The next hypothesis to be discarded, then, is that the stone originated in the interstellar dust of the Milky Way, as the chemical patterns have close to no similarity. A common type of star are red giants, which can expel some of their material in mass outflows, but again the chemical composition of the stone doesn’t align with what would be expected - too much iron, too little silicon and too low concentrations of elements heavier than iron. There is also too much iron to justify it coming from a Type II supernova, the death of a massive star. What’s more, it is highly unlikely that a Type II supernova would produce the strange mineral nickel phosphide.

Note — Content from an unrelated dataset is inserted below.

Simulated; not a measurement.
{"formula": "In2Si2O7", "space_group": "Fd-3m", "property": "lattice thermal conductivity", "of": {"temperature_K": 600}, "method": {"name": "the phonons' Boltzmann equation with three-phonon, four-phonon and isotope scattering, and wave-like tunnelling between branches, on forces from r²SCAN", "program": "The DFT code, phono3py 4.13 and FourPhonon 1.3, with our own scripts for the force constants", "known_error": "In our test of r²SCAN near 300 K on 7 crystals with such strongly damped phonons, it was typically a factor of 1.4 from the measured value, and mostly too low."}, "notes": ["The conductivity is a mean over directions, for the perfect lattice as it is at 0 K, whether or not that survives to this temperature.", "The force constants were fitted to the forces in 32 randomly displaced supercells, with Born charges found by perturbation theory with r²SCAN.", "The strongest bonds set the cubic forces' share, which says little of a loosely held atom.", "The carriers' medians are weighted by the heat that each mode carries, and that of the free path needn't be the product of the other two. These medians follow whichever modes still carry the heat, so more scattering can raise them.", "Branches are counted from the lowest at each wavevector.", "The phonons' mesh has 343 wavevectors, and a listed mode's share of the heat is that of all its equivalent wavevectors together. The modes nearest Γ also stand for the longer waves that the mesh misses, so their shares, and those of the lowest frequencies, depend on the mesh. The four-phonon rates are sampled at random, so the lifetime and share of a mode that is scattered mostly that way can be far off.", "Tunnelling between branches is in the conductivity, and is left out of the shares of the heat and of the medians.", "The grains' walls are taken to scatter every phonon.", "Wavevectors q are in the reciprocal axes of the conventional cell.", "The remaining notes are on the crystal's structure and ground state.", "A real form can lie above another if it is made at high pressure or temperature. DFT can also misrank two forms, as r²SCAN puts rutile above anatase, and hcp Co above bcc.", "The gap in r²SCAN is typically 20 to 30% too narrow, by our tests."], "caution": "Some of these results are doubtful; see the notes after them.", "structure": {"origin_choice": 2, "cell": {"a": 9.432}, "sites": [["In", "16c", 0, 0, 0], ["Si", "16d", 0.5, 0.5, 0.5], ["O", "8a", 0.125, 0.125, 0.125], ["O", "48f", 0.4289, 0.125, 0.125]], "relaxed_in": "r²SCAN", "starting_structure": "a measured one from the Crystallography Open Database"}, "values": {"conductivity_W_per_m_K": 2.6, "isotopically_pure_conductivity_W_per_m_K": 2.7, "conductivity_in_100_nm_grains_W_per_m_K": 2.5, "frequency_below_which_heat_is_carried_in_100_nm_grains_cm-1": {"50%": 241, "90%": 614}, "percent_of_heat_by_the_lowest_three_branches_in_100_nm_grains": 20, "lattice_thermal_diffusivity_mm2_per_s": 0.68, "isochoric_heat_capacity_MJ_per_m3_K": 3.87, "heat_carriers": {"median_free_path_nm": 0.86, "median_speed_km_per_s": 2.9, "median_lifetime_ps": 0.37, "percent_of_heat_capacity_that_carries_half_the_heat": 6.1}, "frequency_below_which_heat_is_carried_cm-1": {"50%": 205, "90%": 600}, "percent_of_heat_by_frequency_cm-1": {"0 to 100": 38, "100 to 200": 12, "200 to 300": 10, "300 to 400": 8, "400 to 500": 11, "500 to 600": 11, "600 to 700": 5, "over 700": 5}, "percent_of_heat_by_branch": {"1": 11, "2": 11, "3": 2, "4": 4, "5": 2, "6": 12, "7 to 66": 58}, "modes_that_carry_the_most_heat": [{"branch": 2, "at": "q = (1/7, 1/7, 1/7)", "equivalent_wavevectors": 8, "frequency_cm-1": 39, "speed_km_per_s": 4.1, "lifetime_ps": 7.5, "percent_of_heat": 8.2}, {"branch": 1, "at": "q = (1/7, 1/7, 1/7)", "equivalent_wavevectors": 8, "frequency_cm-1": 39, "speed_km_per_s": 4.1, "lifetime_ps": 7.5, "percent_of_heat": 8.2}, {"branch": 6, "at": "q = (2/7, 0, 0)", "equivalent_wavevectors": 6, "frequency_cm-1": 83, "speed_km_per_s": 7.4, "lifetime_ps": 2.2, "percent_of_heat": 5.4}, {"branch": 6, "at": "q = (1/7, 1/7, 1/7)", "equivalent_wavevectors": 8, "frequency_cm-1": 67, "speed_km_per_s": 7.2, "lifetime_ps": 1.0, "percent_of_heat": 3.4}, {"branch": 6, "at": "q = (2/7, 2/7, 0)", "equivalent_wavevectors": 12, "frequency_cm-1": 106, "speed_km_per_s": 6.1, "lifetime_ps": 0.93, "percent_of_heat": 2.6}, {"branch": 4, "at": "q = (2/7, 2/7, 0)", "equivalent_wavevectors": 12, "frequency_cm-1": 63, "speed_km_per_s": 3.4, "lifetime_ps": 2.2, "percent_of_heat": 1.9}, {"branch": 2, "at": "q = (2/7, 0, 0)", "equivalent_wavevectors": 6, "frequency_cm-1": 37, "speed_km_per_s": 3.3, "lifetime_ps": 2.4, "percent_of_heat": 1.2}, {"branch": 1, "at": "q = (2/7, 0, 0)", "equivalent_wavevectors": 6, "frequency_cm-1": 37, "speed_km_per_s": 3.3, "lifetime_ps": 2.4, "percent_of_heat": 1.2}], "heat_capacity_weighted_anharmonic_linewidth_percent_of_frequency": 7.8, "cubic_forces_at_classical_thermal_displacements_percent_of_harmonic": 14, "four_phonon_percent_of_heat_carrying_phonons_scattering": 23, "tunnelling_percent_of_conductivity": 51}, "ground_state": {"method": "r²SCAN", "program": "dft", "energy_above_hull_meV_per_atom": 113, "magnetic_order": "none"}, "notes_on_the_results": {"notes": ["The conductivity would be 22% higher without four-phonon scattering, and unchanged in the relaxation-time approximation.", "Our own correction for the longest sound waves, which phono3py's mesh samples poorly, gives 6% of the conductivity.", "Tunnelling isn't calculated again for the mean values without four-phonon scattering, with one isotope of each element and in grains, but is held at 1.4 W/(m K).", "By the fitted force constants, the lowest optical mode at Γ is 51 cm⁻¹, with 100% of its kinetic energy on In; and the lowest mode of the waves that double the cell, at L, is 52 cm⁻¹, moving the atoms mostly across the wavevector, with 100% of its kinetic energy on In.", "At 600 K its phonons are strongly damped. Heat then also shifts their frequencies, which is left out, and can change the value by a third or more.", "A separate calculation of its harmonic spectrum, by frozen waves, found no imaginary mode at its own wavevectors.", "The remaining notes are on the crystal's structure and ground state.", "The crystal lies 113 meV per atom above another structure of this formula, a measured one (COD 8101227) in space group C2/m."]}, "run_times": {"this_property": ["Drawing of randomly displaced supercells: 2 s on 4 vCPUs (AMD EPYC).", "r²SCAN single point, 36 runs: from 8 s (110 atoms, 4 k-points) to 28 s (110 atoms, 12 k-points) on 16 vCPUs (AMD EPYC), summing to 8.7 min.", "r²SCAN DFPT permittivity and Born charges with their ground state (22 atoms, 4×4×4 k-mesh, further k-points of its own for the field's response): 15 s on 16 vCPUs (AMD EPYC).", "phono3py and FourPhonon, phonon Boltzmann transport with three-phonon scattering and randomly sampled four-phonon processes, after a fit of force constants to given forces (22 atoms, 343 three-phonon q-points): 1.7 min on 16 vCPUs (AMD EPYC).", "Together these used 2.9 vCPU-hours."]}}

A rarer astronomical event, occurring once or twice per galaxy per century, was next in line to be considered as a source for the Hypatia Stone: the Type Ia supernova, where a white dwarf accretes matter from a companion red giant star until it reaches a critical mass, point at which it explodes. This option starts off well as SNe Ia are known to be the primary source of iron in our Universe. By considering a range of models of SNe Ia, 8 of Hypatia’s elements conform to the predicted ranges of proportions relative to iron. However, 6 of the other elements are between 10 and 100 times more abundant than predicted from the models. Still, this could be explained by aluminium, phosphorus, chlorine, potassium, copper and zinc being taken from the red giant companion. The atoms, then, would have accreted in the leftover dust cloud, solidifying over the course of a few million years into the Hypatia Stone's parent body.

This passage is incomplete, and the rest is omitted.